• **DESCRIPTION OF THE TASK**
Everything from the first line of the records below through the line containing "A: The theoretical band gap is 2.0 eV." is to be retyped exactly; leave out the rest.

• **INPUT DATA**

DFT results

Q: What does HSEsol give for Nb₂Co₄O₉ in P3̄c1, trigonal?
A: The theoretical band gap is 3.1 eV.

Q: What does HISS give for tetragonal LaOCl in P4/nmm (on the r2SCAN structure)?
A: The theoretical band gap is 6.4 eV.

Task: estimate the r2SCANh result for ZnBr₂ (zinc(II) bromide) in I4₁/acd, tetragonal.
Answer: theoretical band gap 4.7 eV

Task: estimate the G0W0 from r2SCAN result for CdNa₂Ge₂S₆ in Cc, monoclinic (r²SCAN-relaxed geometry).
Answer: theoretical band gap 4.1 eV

Q: What does TASK give for BiTl₂P₂S₇ in C2/c, monoclinic (geometry optimized at the r²SCAN+rVV10 level)?
A: The theoretical band gap is 2.9 eV.

Task: estimate the QSGW with the vertex result for Na3As-type trisodium antimonide (geometry optimized at the r²SCAN+rVV10 level).
Answer: theoretical band gap 1.6 eV
In the lab, it shows a band gap of 1.1 eV (hexagonal, n-type photocathode).

Task: estimate the LDA result for Re₂O₇ (dirhenium heptoxide) in P2₁2₁2₁, orthorhombic.
Answer: theoretical band gap 2.4 eV

Q: What does HSEsol give for K2FeGe3Se8 in P21?
A: The theoretical band gap is 2.2 eV.
In experiments on it, the band gap is 1.95 eV (monoclinic).

Task: estimate the LC-ωPBE result for Pr2Te4O11 in C2/c (on the r2SCAN structure) (remark: 4f levels left out).
Answer: theoretical band gap 9.8 eV

Q: What does G0W0 from r2SCAN, plus r2SCAN's shift by spin-orbit coupling give for Sc₂ZnS₄ in Fd3̄m, cubic (r²SCAN-relaxed geometry)?
A: The theoretical band gap is 2.0 eV.
As measured, it has a band gap of 2.07 eV (powder, diffuse reflectance).

Q: What does optB88-vdW give for Ga₂Na₂GeS₆ in Fdd2, orthorhombic?
A: The theoretical band gap is 2.5 eV.
Experiment gives Ga2Na2GeS6 (Fdd2) a band gap of 3.29 eV (orthorhombic).

Task: estimate the G0W0 from r2SCAN result for TbRbSe₂ in R3̄m, rhombohedral (geometry optimized at the r²SCAN+rVV10 level) (remark: 4f levels left out).
Answer: theoretical band gap 3.5 eV

Task: estimate the DD-r2SCANH with spin-orbit coupling result for rock-salt potassium bromide in Fm3̄m, cubic (geometry optimized at the r²SCAN+rVV10 level).
Answer: theoretical band gap 7.5 eV
When it is measured, the band gap is 7.4 eV.

Task: estimate the PBE0 result for Cu₃Ba₂O₄Cl₂ in I4/mmm, tetragonal.
Answer: theoretical band gap 2.9 eV

Task: estimate the B3LYP result for half-Heusler NiYSb.
Answer: theoretical band gap 0.9 eV

Task: estimate the PBE0 result for MnPS₃ (manganese thiophosphate) in C2/m, monoclinic.
Answer: theoretical band gap 3.9 eV
Measurements on MnPS3 (C2/m) find a band gap of 3.0 eV.

Task: estimate the r2SCAN's gap plus its shift to 300 K, by r2SCAN's harmonic phonons, and in part a learned potential's expansion of a structure that it relaxed and DFT didn't result for CdSb-type zinc monoantimonide (r²SCAN-relaxed geometry).
Answer: theoretical band gap 0.2 eV
In the lab, it shows a band gap of 0.56 eV.

Task: estimate the r²SCAN result for scacchite (manganese dichloride) in R3̄m, rhombohedral.
Answer: theoretical band gap 3.4 eV

Q: What does B3LYP give for PbHfO3 in Pbam?
A: The theoretical band gap is 4.4 eV.
Measurements on it find a band gap of 3.4 eV (perovskite, optical measurement).

Task: estimate the r2SCANh result for NaLuS2 in R-3m (on the r2SCAN structure).
Answer: theoretical band gap 3.3 eV

Q: What does G0W0 from r2SCAN give for K₄GeP₄S₁₂ in C2/c, monoclinic (geometry optimized at the r²SCAN+rVV10 level)?
A: The theoretical band gap is 4.0 eV.
As measured, K4GeP4S12 (monoclinic) has a band gap of 3.0 eV (single crystal).

Task: estimate the HSE06+D3 result for Tl₂Te₃ (dithallium tritelluride) in Cc, monoclinic.
Answer: theoretical band gap 0.6 eV
When Tl2Te3 (C2/c) is measured, the band gap is 0.7 eV.

Task: estimate the LC-ωPBE result for sulvanite copper niobium sulfide in P4̄3m, cubic (r²SCAN-relaxed geometry).
Answer: theoretical band gap 7.4 eV

Task: estimate the B3LYP result for EuK₂GeSe₅ in P2₁/c, monoclinic (geometry optimized at the r²SCAN+rVV10 level).
Answer: theoretical band gap 1.8 eV
As measured, it has a band gap of 1.84 eV (monoclinic).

• **PROBLEM SOLUTION**
DFT results

Q: What does HSEsol give for Nb₂Co₄O₉ in P3̄c1, trigonal?
A: The theoretical band gap is 3.1 eV.

Q: What does HISS give for tetragonal LaOCl in P4/nmm (on the r2SCAN structure)?
A: The theoretical band gap is 6.4 eV.

Task: estimate the r2SCANh result for ZnBr₂ (zinc(II) bromide) in I4₁/acd, tetragonal.
Answer: theoretical band gap 4.7 eV

Task: estimate the G0W0 from r2SCAN result for CdNa₂Ge₂S₆ in Cc, monoclinic (r²SCAN-relaxed geometry).
Answer: theoretical band gap 4.1 eV

Q: What does TASK give for BiTl₂P₂S₇ in C2/c, monoclinic (geometry optimized at the r²SCAN+rVV10 level)?
A: The theoretical band gap is 2.9 eV.

Task: estimate the QSGW with the vertex result for Na3As-type trisodium antimonide (geometry optimized at the r²SCAN+rVV10 level).
Answer: theoretical band gap 1.6 eV
In the lab, it shows a band gap of 1.1 eV (hexagonal, n-type photocathode).

Task: estimate the LDA result for Re₂O₇ (dirhenium heptoxide) in P2₁2₁2₁, orthorhombic.
Answer: theoretical band gap 2.4 eV

Q: What does HSEsol give for K2FeGe3Se8 in P21?
A: The theoretical band gap is 2.2 eV.
In experiments on it, the band gap is 1.95 eV (monoclinic).

Task: estimate the LC-ωPBE result for Pr2Te4O11 in C2/c (on the r2SCAN structure) (remark: 4f levels left out).
Answer: theoretical band gap 9.8 eV

Q: What does G0W0 from r2SCAN, plus r2SCAN's shift by spin-orbit coupling give for Sc₂ZnS₄ in Fd3̄m, cubic (r²SCAN-relaxed geometry)?
A: The theoretical band gap is 2.0 eV.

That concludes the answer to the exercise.